§ **Activity**
Using the article on leave-one-out cross-validation, explain in one to three sentences why selecting the model with the smallest computed variance finds the best compromise between bias and variance.

§ **Extract to read**
________________________________________
Leave-one-out cross-validation

Leave-one-out cross-validation is a simple generic tool for selecting the best empirical model. When we model data empirically, for example, with a polynomial, we want to select the model which provides the best compromise between bias and variance. If the empirical model is too simple, it won’t be able to describe the data properly and the result is biased. If the model is too flexible, it will start to follow statistical noise, this leads to an increased variance. This is called overfitting and leads to poor generalization of the model.

The general steps for LOO cross-validation are:

  • Remove i-th datum from input data set

  • Fit model to remaining data set

  • Use fitted model to predict the i-th datum and store difference to original i-th datum

  • Do this for all i and compute variance of the differences

  • Select model with the smallest variance

The variance computed in this way is the mean-squared-error, which consists of a bias term squared and the variance. Minimizing this thus finds the best compromise between the two terms.
________________________________________
§ **Collected material**
right sign in 17 of the 17 of 0.3 eV or more) and 0.40 eV (40% of a typical shift of 1 eV) in 35 lines counted from another element's or from a metal's Fermi level. Our marks are 25% with nine right signs in ten for each of the first two groups, and 0.5 eV for the third. By those, the first misses. Without GeO₂'s values, whose miss led us to change Ge's PAW file, the first group was 0.30 eV (25.6%) off, and the first misses. 60 more measured values have no calculated one, and some of those are still to come. A measured peak's assignment to a bonding is itself often inferred, and some were measured on another shell, as Ga's and Ge's 3d. Each value is a layer's mean, in one small model, and atoms of one bonding differ by a few tenths of an eV in a glass. The core is frozen but for the hole."], "members": [{"member": "48% (amorphous Hf₀.₅Zr₀.₅O₂, in a stack of Hf₀.₅Zr₀.₅O₂/SiO₂ on Si(001))", "note": "In our DFT code's HSE06 its barrier for holes from Si into amorphous SiO₂, as a mean over its interfaces, is 0.60 eV (13%) under the median of 4 laboratories' measurements.", "HSE06": -8.63, "r²SCAN": -8.32, "PBEsol": -8.22}, {"member": "100% (amorphous ZrO₂, in a stack of ZrO₂/SiO₂ on Si(001))", "note": "In our DFT code's HSE06 its barrier for holes from Si into amorphous SiO₂, as a mean over its interfaces, is 0.61 eV (14%) under the median of 4 laboratories' measurements.", "HSE06": -8.75, "r²SCAN": -8.44, "PBEsol": -8.33}], "agreement": {"margin": 0.1, "all methods": {"on_each_member's_sign": {"agree": 2, "disagree": 0}, "on_each_pair's_order": {"agree": 1, "disagree": 0}}, "r²SCAN against HSE06": {"on_each_member's_sign": {"agree": 2, "disagree": 0}, "on_each_pair's_order": {"agree": 1, "disagree": 0}, "mean_difference": 0.31, "mean_absolute_difference_as_percent_of_the_mean_size": 3.6, "mean_absolute_difference_in_changes_between_members_as_percent_of_their_mean_size": 0.0}, "PBEsol against HSE06": {"on_each_member's_sign": {"agree": 2, "disagree": 0}, "on_each_pair's_order": {"agree": 1, "disagree": 0}, "mean_difference": 0.415, "mean_absolute_difference_as_percent_of_the_mean_size": 4.8, "mean_absolute_difference_in_changes_between_members_as_percent_of_their_mean_size": 8.3}}}]}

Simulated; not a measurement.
{"formula": "Pb2CdNpO6", "space_group": "P2_1/c", "property": "relaxed structure and formation energy", "method": {"name": "r²SCAN+U (U = 1 eV on Np)", "program": "dft", "known_error": "On 18 oxides and halides of Np and Pu in our tests, each left out of the fit of its elements' energies, it missed measured formation enthalpies by 0.04 eV per atom on average, but, partly against estimated enthalpies, it put some halides 0.05 to 0.27 too low."}, "notes": ["A learned potential took the relaxation's first steps, and DFT finished it. No distortion of lower symmetry was looked for, except any that an order of spins or orbitals brings, so the crystal may be unstable against one.", "The values with spin–orbit coupling rest on a further run, with no atom moved and the spins started along c. All the others leave it out. Without spin–orbit coupling, the formation energy of a compound of Pb or Bi is probably too low.", "The hull is built from a list of measured and predicted phases of these elements, in the same method. Most of those were relaxed by a learned potential and then loosely by DFT, which in a few left the potential's cell as it was.", "The energies of the metals with a U, and of O₂, F₂ and Cl₂, each have a shift that is fitted to measured formation enthalpies.", "A label such as O1 counts that element's sites, in the structure's order.", "The formation energy is relative to fcc Pb, hcp Cd, Np's fitted energy and O₂'s fitted energy.", "Our list of phases has no other structure of this formula, so none was compared.", "The moments on neptunium are the spins alone, without the orbital moment, which opposes the spin and is usually as large or larger. The real moments on neptunium, and their order, may be quite different, or they may vanish.", "Neptunium has no stable isotope, so this crystal is radioactive.", "The formation energy isn't corrected for spin–orbit coupling.", "In our tests on NpO₂ and PuO₂, the gap in r²SCAN+U was 0.9 to 1.4 eV too narrow (against the measured gaps in McCleskey et al., J. Appl. Phys. 113, 013515, 2013).", "With spin–orbit coupling a gap in r²SCAN+U is usually too narrow, so it needn't be nearer the real one than the gap without.", "r²SCAN+U can choose the wrong magnetic order, or give one to a crystal that really has none."], "caution": "Some of these results are doubtful; see the notes after them.", "structure": {"cell": {"a": 5.857, "b": 6.081, "c": 10.38, "beta": 124.26}, "sites": [["Pb", "4e", 0.247, 0.0474, 0.7336], ["Cd", "2a", 0, 0, 0], ["Np", "2d", 0.5, 0, 0.5], ["O", "4e", 0.1706, 0.1743, 0.4772], ["O", "4e", 0.2813, 0.7278, 0.4546], ["O", "4e", 0.3449, 0.0424, 0.2574]], "relaxed_in": "r²SCAN+U (U = 1 eV on Np)", "before_relaxation": {"source": "a calculated one from the Alexandria database", "space_group": "P2_1/c", "cell": {"a": 5.928, "b": 6.151, "c": 10.397, "beta": 124.36}, "sites": [["Pb", "4e", 0.2437, 0.0439, 0.7391], ["Cd", "2a", 0, 0, 0], ["Np", "2d", 0.5, 0, 0.5], ["O", "4e", 0.1702, 0.1755, 0.4685], ["O", "4e", 0.275, 0.7243, 0.448], ["O", "4e", 0.3543, 0.042, 0.2605]]}}, "values": {"formation_energy_eV_per_atom": -1.994, "energy_above_hull_meV_per_atom": 7, "band_gap_eV": 2.4, "gap_is_direct": false, "least_direct_gap_eV": 2.52, "density_g_per_cm3": 9.35, "volume_Å3_per_atom": 15.28, "magnetic_order": "antiferromagnetic", "kind_of_order_is_decided_in_this_method": false, "net_moment_μB_per_formula_unit": 0.0, "band_gap_with_spin_orbit_eV": 2.08, "dimensions_of_bonding": 3, "is_polar": false, "nearest_neighbours_Å": {"Np–O": 1.98, "Cd–O": 2.28, "Pb–O": 2.4}, "neighbours": {"Pb": "6 O at 2.40 to 2.91 Å [1 more O at 3.04 Å]", "Cd": "6 O (2 at 2.28, 2 at 2.29 and 2 at 2.39 Å) [CdO₆ octahedron, angles 83 to 97°]", "Np": "6 O (2 at 1.98, 2 at 2.09 and 2 at 2.16 Å) [NpO₆ octahedron]", "O1": "1 Np at 2.09 Å, 1 Cd at 2.29 Å and 2 Pb at 2.56 Å", "O2": "1 Np at 1.98 Å, 1 Cd at 2.39 Å and 2 Pb at 2.75 and 2.91 Å", "O3": "1 Np at 2.16 Å, 1 Cd at 2.28 Å and 2 Pb at 2.40 and 2.54 Å"}, "shortest_distances_of_other_pairs_Å": {"Pb–Cd": 3.41, "Pb–Np": 3.49}, "lowest_mixture_of_other_formulas": [{"formula": "PbNpO4", "space_group": "Pbcm", "share_of_atoms": 0.6, "formation_energy_eV_per_atom": -2.451, "structure_is_by_analogy": true}, {"formula": "CdO", "space_group": "Fm-3m", "share_of_atoms": 0.2, "formation_energy_eV_per_atom": -1.331, "structure_is_from": "the Materials Project"}, {"formula": "PbO", "space_group": "P4/nmm", "share_of_atoms": 0.2, "formation_energy_eV_per_atom": -1.322, "structure_is_from": "the Materials Project"}], "energy_above_that_mixture_meV_per_atom": 7}, "notes_on_the_results": {"notes": ["The lowest orders that were compared lie within 1 meV per magnetic atom of each other, so in this method the crystal would order only below about 10 K, if at all, unless other pairs of spins couple more strongly.", "Through its 6 O, Pb shares a face with 1 Cd, edges with 1 Pb and 2 Np, and corners with 4 Pb (Pb–O–Pb 100 to 113°), 3 Cd and 2 Np. Through its 6 O, Cd shares faces with 2 Pb, and corners with 6 Pb and 6 Np. Through its 6 O, Np shares edges with 4 Pb, and corners with 4 Pb and 6 Cd.", "The magnetic order is undecided, since the lowest states are too close to rank with confidence.", "The gap depends on the order: in r²SCAN+U and on the same k-points, another state, with a net moment of 1.0 μB per formula unit, has a gap that is 0.13 eV narrower.", "Occupations of the f shells' natural orbitals, out of 1 for each spin, with U = 1 eV on Np: Np, majority 0.99, 0.45, 0.35, 0.31, 0.15, 0.14, 0.11 and minority 0.34, 0.25, 0.22, 0.14, 0.13, 0.11, 0.01. These 5f orbitals are found without spin–orbit coupling, which would mix them, so the real states are combinations of them.", "The electrons with a U may settle in several states, and this is the lowest that a search found in this cell.", "The band gap is indirect, from the zone-boundary point k = (0.5, 0.5, −0.5) to the zone-boundary point k = (0.5, 0, 0). The least direct gap lies at the zone-boundary point k = (0.5, 0.5, −0.5). Here k is in the reciprocal axes of the conventional cell."]}, "run_times": {"relaxation_and_ground_state": ["The learned potential PET-OMat, first guess at the structure, which DFT may not use (20 atoms): 12 s on 4 vCPUs (Intel Xeon).", "r²SCAN+U single point, 7 runs (20 atoms): from 16 s (24 k-points, light settings) to 87 s (36 k-points, spin-polarised) on 4 vCPUs (Intel Xeon), summing to 5.2 min.", "r²SCAN+U single point, 12 runs (spin-polarised): from 10 s (20 atoms, 24 k-points, light settings) to 45 s (40 atoms, 12 k-points, light settings) on 16 vCPUs, summing to 5.1 min.", "r²SCAN+U search for the lowest filling of the orbitals, 2 runs (20 atoms, 8 k-points, spin-polarised, light settings): 21 s to 3.5 min each on 4 vCPUs (Intel Xeon).", "r²SCAN+U relaxation (20 atoms, 36 k-points, spin-polarised, 12 steps): 1.8 min on 16 vCPUs (AMD EPYC).", "r²SCAN+U single point with band energies, 3 runs (20 atoms, spin-polarised): from 43 s (24 k-points, bands at 13 k-points) to 2.4 min (126 k-points, bands at 147 k-points) on 16 vCPUs, summing to 3.9 min.", "r²SCAN+U+SOC single point with band energies, 2 runs (20 atoms, 24 k-points): 90 s (bands at 13 k-points) and 9.1 min (with a search for the band edges over many further k-points) on 16 vCPUs (AMD EPYC).", "Together these used 6.3 vCPU-hours."]}}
________________________________________
§ **Solution for this exercise**
The variance computed from the differences is the mean-squared-error, which consists of a bias term squared and the variance. Minimizing it therefore finds the best compromise between these two terms.